- [What you are asked to do]: Each line from the beginning of the data below through the line containing "[r2SCAN meta-GGA] orthorhombic" should be repeated exactly, please.

======== Given data ========

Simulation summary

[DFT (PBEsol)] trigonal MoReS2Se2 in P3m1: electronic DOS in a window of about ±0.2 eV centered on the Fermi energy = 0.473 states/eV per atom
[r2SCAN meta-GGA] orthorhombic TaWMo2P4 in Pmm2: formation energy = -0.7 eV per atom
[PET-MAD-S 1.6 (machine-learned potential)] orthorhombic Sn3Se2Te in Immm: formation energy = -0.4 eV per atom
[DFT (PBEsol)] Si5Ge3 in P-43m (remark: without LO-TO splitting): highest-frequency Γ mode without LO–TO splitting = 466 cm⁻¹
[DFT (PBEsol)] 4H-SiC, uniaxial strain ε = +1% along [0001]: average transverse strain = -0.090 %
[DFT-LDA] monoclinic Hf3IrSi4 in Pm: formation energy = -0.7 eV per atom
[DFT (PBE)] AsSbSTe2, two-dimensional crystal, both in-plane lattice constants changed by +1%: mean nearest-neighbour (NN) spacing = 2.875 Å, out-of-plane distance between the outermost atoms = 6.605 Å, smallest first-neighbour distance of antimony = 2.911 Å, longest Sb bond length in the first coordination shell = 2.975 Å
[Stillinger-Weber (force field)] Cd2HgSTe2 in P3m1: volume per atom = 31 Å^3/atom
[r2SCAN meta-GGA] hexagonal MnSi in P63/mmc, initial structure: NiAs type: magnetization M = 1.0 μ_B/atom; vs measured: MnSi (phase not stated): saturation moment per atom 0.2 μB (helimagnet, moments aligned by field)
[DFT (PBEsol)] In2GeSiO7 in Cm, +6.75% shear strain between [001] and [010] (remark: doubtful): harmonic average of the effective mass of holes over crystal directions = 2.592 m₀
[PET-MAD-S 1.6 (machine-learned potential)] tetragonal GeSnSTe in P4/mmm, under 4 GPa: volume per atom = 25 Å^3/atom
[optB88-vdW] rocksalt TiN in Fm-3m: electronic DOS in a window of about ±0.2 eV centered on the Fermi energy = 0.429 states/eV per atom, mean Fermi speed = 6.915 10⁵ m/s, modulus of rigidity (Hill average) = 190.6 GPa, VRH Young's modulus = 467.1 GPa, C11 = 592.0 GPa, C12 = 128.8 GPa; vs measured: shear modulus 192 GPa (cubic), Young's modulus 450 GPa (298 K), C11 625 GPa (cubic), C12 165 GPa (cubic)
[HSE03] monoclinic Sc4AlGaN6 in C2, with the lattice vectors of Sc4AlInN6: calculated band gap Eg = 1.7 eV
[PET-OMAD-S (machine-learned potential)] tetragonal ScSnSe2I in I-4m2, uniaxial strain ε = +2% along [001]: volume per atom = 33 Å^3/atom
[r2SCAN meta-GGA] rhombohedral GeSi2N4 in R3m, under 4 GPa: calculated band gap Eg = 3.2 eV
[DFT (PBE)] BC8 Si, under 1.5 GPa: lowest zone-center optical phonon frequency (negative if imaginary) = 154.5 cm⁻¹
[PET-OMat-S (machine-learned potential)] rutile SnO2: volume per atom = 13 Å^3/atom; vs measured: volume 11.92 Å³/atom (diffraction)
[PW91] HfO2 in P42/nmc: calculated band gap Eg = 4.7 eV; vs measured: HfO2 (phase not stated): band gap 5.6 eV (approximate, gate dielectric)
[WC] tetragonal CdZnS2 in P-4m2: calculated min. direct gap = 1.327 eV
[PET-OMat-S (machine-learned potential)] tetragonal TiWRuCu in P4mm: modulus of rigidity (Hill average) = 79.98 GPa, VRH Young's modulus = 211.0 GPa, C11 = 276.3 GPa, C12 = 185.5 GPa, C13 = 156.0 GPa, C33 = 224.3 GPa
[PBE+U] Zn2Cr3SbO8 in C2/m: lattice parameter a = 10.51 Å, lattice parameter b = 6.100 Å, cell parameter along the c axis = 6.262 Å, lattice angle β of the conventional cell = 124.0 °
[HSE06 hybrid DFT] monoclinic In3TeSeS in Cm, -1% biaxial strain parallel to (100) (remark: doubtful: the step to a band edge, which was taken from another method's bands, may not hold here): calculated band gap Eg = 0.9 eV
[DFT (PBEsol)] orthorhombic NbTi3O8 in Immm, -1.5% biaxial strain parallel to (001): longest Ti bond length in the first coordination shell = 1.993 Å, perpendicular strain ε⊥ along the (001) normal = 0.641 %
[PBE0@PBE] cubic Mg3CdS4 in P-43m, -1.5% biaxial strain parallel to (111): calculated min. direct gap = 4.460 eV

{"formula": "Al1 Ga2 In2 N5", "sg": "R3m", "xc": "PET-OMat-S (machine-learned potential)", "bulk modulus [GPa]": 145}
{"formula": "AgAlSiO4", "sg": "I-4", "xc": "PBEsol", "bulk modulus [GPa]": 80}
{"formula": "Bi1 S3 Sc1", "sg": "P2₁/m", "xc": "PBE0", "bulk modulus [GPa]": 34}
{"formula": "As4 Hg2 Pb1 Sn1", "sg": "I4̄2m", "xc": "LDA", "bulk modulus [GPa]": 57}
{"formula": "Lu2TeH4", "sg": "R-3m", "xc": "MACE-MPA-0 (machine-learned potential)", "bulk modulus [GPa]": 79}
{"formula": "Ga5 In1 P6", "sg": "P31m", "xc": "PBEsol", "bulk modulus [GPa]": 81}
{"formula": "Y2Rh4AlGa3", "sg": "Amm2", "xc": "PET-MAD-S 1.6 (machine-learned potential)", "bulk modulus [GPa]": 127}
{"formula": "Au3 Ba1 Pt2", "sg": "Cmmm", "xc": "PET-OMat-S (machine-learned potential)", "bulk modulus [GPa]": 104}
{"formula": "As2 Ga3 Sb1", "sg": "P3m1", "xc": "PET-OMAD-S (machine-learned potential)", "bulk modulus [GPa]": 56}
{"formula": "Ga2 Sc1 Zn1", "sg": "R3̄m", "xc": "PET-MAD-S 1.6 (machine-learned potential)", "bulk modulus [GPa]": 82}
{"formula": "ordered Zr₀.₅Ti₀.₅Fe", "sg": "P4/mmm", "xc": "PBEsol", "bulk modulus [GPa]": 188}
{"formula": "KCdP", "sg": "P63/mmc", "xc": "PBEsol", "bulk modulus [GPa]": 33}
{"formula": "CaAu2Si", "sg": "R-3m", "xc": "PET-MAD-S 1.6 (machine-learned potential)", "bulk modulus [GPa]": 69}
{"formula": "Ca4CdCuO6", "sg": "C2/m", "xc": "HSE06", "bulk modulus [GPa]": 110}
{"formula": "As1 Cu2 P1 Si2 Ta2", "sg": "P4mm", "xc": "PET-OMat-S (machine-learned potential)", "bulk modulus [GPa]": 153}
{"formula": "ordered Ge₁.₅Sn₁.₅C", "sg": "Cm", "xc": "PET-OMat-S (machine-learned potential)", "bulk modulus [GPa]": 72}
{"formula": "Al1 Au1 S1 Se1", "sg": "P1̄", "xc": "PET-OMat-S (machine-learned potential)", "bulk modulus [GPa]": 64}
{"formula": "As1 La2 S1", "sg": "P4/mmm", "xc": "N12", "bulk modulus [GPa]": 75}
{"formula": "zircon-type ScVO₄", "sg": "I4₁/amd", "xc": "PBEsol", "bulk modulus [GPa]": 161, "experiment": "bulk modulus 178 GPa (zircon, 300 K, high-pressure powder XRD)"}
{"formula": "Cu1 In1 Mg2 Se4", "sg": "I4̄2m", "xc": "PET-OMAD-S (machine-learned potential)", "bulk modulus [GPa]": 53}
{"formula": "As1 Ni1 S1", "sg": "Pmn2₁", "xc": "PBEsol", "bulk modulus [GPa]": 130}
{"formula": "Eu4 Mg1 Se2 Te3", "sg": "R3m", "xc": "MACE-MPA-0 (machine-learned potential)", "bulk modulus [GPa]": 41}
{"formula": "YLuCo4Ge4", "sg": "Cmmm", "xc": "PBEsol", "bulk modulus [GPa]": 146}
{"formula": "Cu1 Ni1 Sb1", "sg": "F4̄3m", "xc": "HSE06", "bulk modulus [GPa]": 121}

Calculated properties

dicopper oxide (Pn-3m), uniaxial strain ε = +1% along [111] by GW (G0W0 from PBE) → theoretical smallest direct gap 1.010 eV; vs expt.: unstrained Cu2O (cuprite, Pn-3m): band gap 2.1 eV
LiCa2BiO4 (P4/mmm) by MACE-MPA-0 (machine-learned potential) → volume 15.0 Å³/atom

========

- [Solution for this exercise]:
Simulation summary

[DFT (PBEsol)] trigonal MoReS2Se2 in P3m1: electronic DOS in a window of about ±0.2 eV centered on the Fermi energy = 0.473 states/eV per atom
[r2SCAN meta-GGA] orthorhombic TaWMo2P4 in Pmm2: formation energy = -0.7 eV per atom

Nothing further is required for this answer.